There is good information on the number of persons naturalized in each state going back more or less indefinitely, which when compared to the number of foreign born people in each state can be used to determine the percentage of foreign born adults in each state who are not U.S. citizens, and extrapolated to the county level foreign born statistics to get a good approximation of the number of adult non-citizens in each county in the U.S. Just under half of foreign born persons are naturalized U.S. citizens. About 7% of the U.S. population consists of foreign born non-citizens, while 6% of the U.S. population consists of naturalized citizens of the United States.

As the map indicates, for the vast majority of counties in the United States, the foreign born population is very low. Only one in twenty of non-citizens in the U.S. live outside major metropolitan areas, while one in six native born citizens do.

And, one can use survey data and more isolated efforts to determine these figures to estimate a credible percentage of non-citizens who are registered to vote or do vote.

"As of 2015, the five counties with the largest foreign-born populations (Los Angeles County, Calif.; Miami-Dade County, Fla.; Cook County, Ill.; Harris County, Texas and Queens County, N.Y) account for 19% of the national immigrant population in the U.S." Source (citizen and non-citizen alike). Outside greater DC, greater NYC, Detroit, Florida, Texas, Nevada and the Pacific States, and a few other states in the Southwest, the maximum number of non-citizen voters even if an absurdly high (relative to reality) 5% adult non-citizens were voters, is negligible.

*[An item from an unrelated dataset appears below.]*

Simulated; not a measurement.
{"formula": "ScMg2Ni", "space_group": "I4/mmm", "property": "relaxed structure and formation energy", "method": {"name": "r²SCAN", "program": "dft", "known_error": "On alloys and other crystals with few anions or none in our tests, it missed measured formation enthalpies by 0.05 eV per atom and volumes by 1.5% on average. Its competing phases and elements may have used one too. Put on one zero, their energies agreed within 0.13 meV per atom in nine of ten, but about one magnetic run in fifty ended in another state."}, "notes": ["A learned potential took the relaxation's first steps, and DFT finished it. No distortion of lower symmetry was looked for, except any that an order of spins or orbitals brings, so the crystal may be unstable against one.", "The hull is built from a list of measured and predicted phases of these elements, in the same method. Most of those were relaxed by a learned potential and then loosely by DFT, which in a few left the potential's cell as it was.", "In our tests the cohesive energies of 22 transition metals missed by 0.4 eV per atom on average, and a compound carries its elements' errors in proportion.", "The states at the Fermi level are averaged over about 0.1 eV.", "A label such as Mg1 counts that element's sites, in the structure's order.", "The formation energy is relative to hcp Sc (ferromagnetic in r²SCAN, unlike the real metal; the moments lower that metal by about 40 meV per Sc atom), hcp Mg and ferromagnetic fcc Ni.", "Our list of phases has no other structure of this formula, so none was compared."], "structure": {"cell": {"a": 4.456, "c": 15.136}, "sites": [["Sc", "4e", 0, 0, 0.157], ["Mg", "4c", 0, 0.5, 0], ["Mg", "4e", 0, 0, 0.3529], ["Ni", "4d", 0, 0.5, 0.25]], "relaxed_in": "r²SCAN", "before_relaxation": {"source": "a calculated one from the Alexandria database", "space_group": "I4/mmm", "cell": {"a": 4.448, "c": 15.462}, "sites": [["Sc", "4e", 0, 0, 0.1565], ["Mg", "4c", 0, 0.5, 0], ["Mg", "4e", 0, 0, 0.3523], ["Ni", "4d", 0, 0.5, 0.25]]}}, "values": {"formation_energy_eV_per_atom": -0.192, "energy_above_hull_meV_per_atom": 48, "cohesive_energy_eV_per_atom": 3.22, "band_gap_eV": 0.0, "states_at_fermi_level_per_eV_per_atom": 0.61, "unenhanced_sommerfeld_coefficient_mJ_per_K2_per_mol_of_atoms": 1.45, "density_g_per_cm3": 3.36, "volume_Å3_per_atom": 18.79, "magnetic_order": "none", "dimensions_of_bonding": 3, "is_polar": false, "nearest_neighbours_Å": {"Sc–Ni": 2.64, "Mg–Ni": 2.72, "Mg–Mg": 3.15}, "neighbours": {"Sc": "4 Ni at 2.64 Å and 9 Mg (1 at 2.97, 4 at 3.15 and 4 at 3.26 Å)", "Mg1": "8 Mg at 3.15 Å and 4 Sc at 3.26 Å [cuboctahedron]", "Mg2": "4 Ni at 2.72 Å, 5 Sc (1 at 2.97 and 4 at 3.15 Å) and 4 Mg at 3.15 Å", "Ni": "4 Sc at 2.64 Å and 4 Mg at 2.72 Å"}, "shortest_distances_of_other_pairs_Å": {"Ni–Ni": 3.15}, "lowest_mixture_of_other_formulas": [{"formula": "Sc2Mg3Ni2", "space_group": "Cmmm", "share_of_atoms": 0.875, "formation_energy_eV_per_atom": -0.274, "structure_is_by_analogy": true}, {"formula": "Mg", "share_of_atoms": 0.125}], "energy_above_that_mixture_meV_per_atom": 48}, "notes_on_the_results": {"notes": ["The relaxed crystal is itself among the listed phases, one from Alexandria.", "No lower state came from starting with parallel or opposed spins."]}, "run_times": {"relaxation_and_ground_state": ["The learned potential PET-OMat, first guess at the structure, which DFT may not use (8 atoms): 14 s on 4 vCPUs (AMD EPYC).", "r²SCAN single point, 11 runs: from 6 s (8 atoms, 243 k-points, light settings) to 32 s (16 atoms, 128 k-points, spin-polarised, light settings) on 4 vCPUs (AMD EPYC), summing to 2.8 min.", "r²SCAN single point, 2 runs (16 atoms, spin-polarised, light settings): 12 s (128 k-points) and 20 s (144 k-points) on 16 vCPUs (AMD EPYC).", "r²SCAN relaxation (8 atoms, 243 k-points, 5 steps): 12 s on 4 vCPUs (AMD EPYC).", "r²SCAN single point with band energies (8 atoms, 400 k-points, bands at 172 k-points): 9 s on 16 vCPUs (AMD EPYC).", "Together these used 24 vCPU-minutes."]}}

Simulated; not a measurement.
{"formula": "Al2CS", "space_group": "P-4m2", "property": "point defect", "of": {"defect": "Si on Al's site"}, "method": {"name": "HSE06 supercell at one k-point, with the atoms held where r²SCAN left them after a search in PBEsol, and corrected for its size", "program": "VASP 6.6.1, with our DFT code for the band gap and the permittivities, and pydefect 0.10.1 for the correction"}, "notes": ["Charges from +1 to −1 were calculated, in a supercell of 64 atoms whose images lie 10.3 Å apart. There, at one mean-value k-point, away from Γ, VASP relaxed ten defect structures with PBEsol, and then, with r²SCAN, the best at each charge that the defect held. A relaxation stops, often at its first step in the second functional, once it is predicted to gain under 4 meV more in the first or 8 meV in the second, and that gain is counted. One that runs out of steps may have up to 50 meV left. The size correction (after Kumagai and Oba) uses a static permittivity of 9.4 to 11.0 by axis.", "Only the nearest neighbours are listed, so longer bonds may be left out.", "A shallow level's depth isn't the hybrid's own, since the model takes its mass and permittivity from the study in r²SCAN."], "caution": "Some of these results are doubtful; see the notes after them.", "structure": {"cell": {"a": 3.443, "c": 5.131}, "sites": [["Al", "2g", 0, 0.5, 0.1885], ["C", "1a", 0, 0, 0], ["S", "1c", 0.5, 0.5, 0.5]], "relaxed_in": "r²SCAN", "starting_structure": "a calculated one from the Open Quantum Materials Database"}, "values": {"host_band_gap_eV": 1.19, "stable_charges": [1, 0], "transition_levels": [{"charges": "+1/0", "above_valence_band_eV": 1.15, "below_conduction_band_eV": 0.04, "kind": "shallow donor"}]}, "ground_state": {"method": "r²SCAN", "program": "our DFT code", "energy_above_hull_meV_per_atom": 48, "magnetic_order": "none"}, "notes_on_the_results": {"notes": ["VASP then ran HSE06 on two of the defect's structures and on the perfect cell, with the atoms held. Those are the states that were stable in r²SCAN or might become so, and the hybrid hasn't tested any other charge. The valence-band top is the perfect cell's highest level, moved by r²SCAN's step from its k-point to the true top, and the gap of 1.2 eV is HSE06's by our DFT code.", "As the Fermi level rises through the gap, the defect's charge goes from +1 to 0. (+1/0) is shallow: no deeper state of its electron was found, and a hydrogen-like model with a calculated band mass of 0.28 free-electron masses binds it by roughly 0.039 eV. No negative state was found to be stable in the gap.", "Counting from the valence-band top, the study from r²SCAN's energies, in the same gap, has (+1/0) shallow, about 0.039 eV from the conduction-band bottom by a hydrogen-like model.", "At a charge of +1, it has 2 C at 1.85 Å and 2 S at 2.26 Å, where Al had 2 C at 1.97 Å and 2 S at 2.35 Å.", "In HSE06 some of the charge is in a band at a charge of 0, so that state is left out.", "At a charge of −1 the extra electrons spread widely from each of the search's usual starting structures that settled in PBEsol, whose conduction band lies too low. So four distorted starting structures were relaxed again at a k-point where that band lies 1.23 eV higher. None gave a settled structure with those electrons localised in the gap. A DX centre isn't ruled out.", "These further numbers aren't settled. A state at a charge of 0 isn't counted, since some of the charge is in a band. If it is counted, then by HSE06's own states, at +1 and 0, (+1/0) lies 0.39 eV inside the conduction band. The energy of so spread an electron depends on the cell. At its one k-point, the perfect crystal's lowest empty level lies 0.82 eV above the conduction-band bottom, and the electron gains up to 0.13 eV by exchange with itself.", "The remaining notes are on the crystal's structure and ground state.", "The crystal lies 48 meV per atom above another structure of this formula, one from OQMD in space group I-42d.", "At its size, the gap in r²SCAN is typically 20 to 40% too narrow, by our tests, and can be under half the real one."], "on_the_method": {"known_error": "Twenty donors' levels were 0.13 eV from measured ones on average, but the eight deeper than 0.1 eV were 0.3 off and the worst 1.2."}}, "run_times": {"this_property": ["Our DFT code, r²SCAN single point (4 atoms, 150 k-points): 5 s on 4 vCPUs (Intel Xeon).", "Our DFT code, HSE06 single point with band energies (4 atoms, 256 k-points, bands at 1 k-point): 13 s on 16 vCPUs (Intel Xeon).", "Our DFT code, r²SCAN single point with band energies (4 atoms, 432 k-points, bands at 4 k-points): 8 s on 4 vCPUs (Intel Xeon).", "Our DFT code, r²SCAN DFPT Γ-point phonons, permittivity and Born charges with their ground state (4 atoms, 256 k-points, further k-points of its own for the field's response): 20 s on 4 vCPUs (AMD EPYC).", "pydefect, finite-size charge corrections, 10 runs: 2 to 3 s each on 4 vCPUs, summing to 23 s.", "Its runs, timed or not, include those on the perfect crystal, and the semilocal search for the defect's structures."]}}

Also, since most of the concern about non-citizen voters is ultimately driven by the concern of conservatives that non-citizen voters will flip elections for Democrats, it is worth noting that most counties with lots of non-citizen adults are also overwhelmingly Democratic by margins that far exceed the highest imaginable percentage of non-citizen voters in any reality based analysis, and another significant percentage of those counties are very safe Republican leaning counties, where again, non-citizen voters wouldn't make a difference in outcomes.

The number of counties where non-citizen voting could conceivably make a difference so as to justify a comprehensive study of the type suggested in the original post, is very small, and predominantly limited to Florida. So, part of the reason that such studies are rare is because the justification for them is so weak.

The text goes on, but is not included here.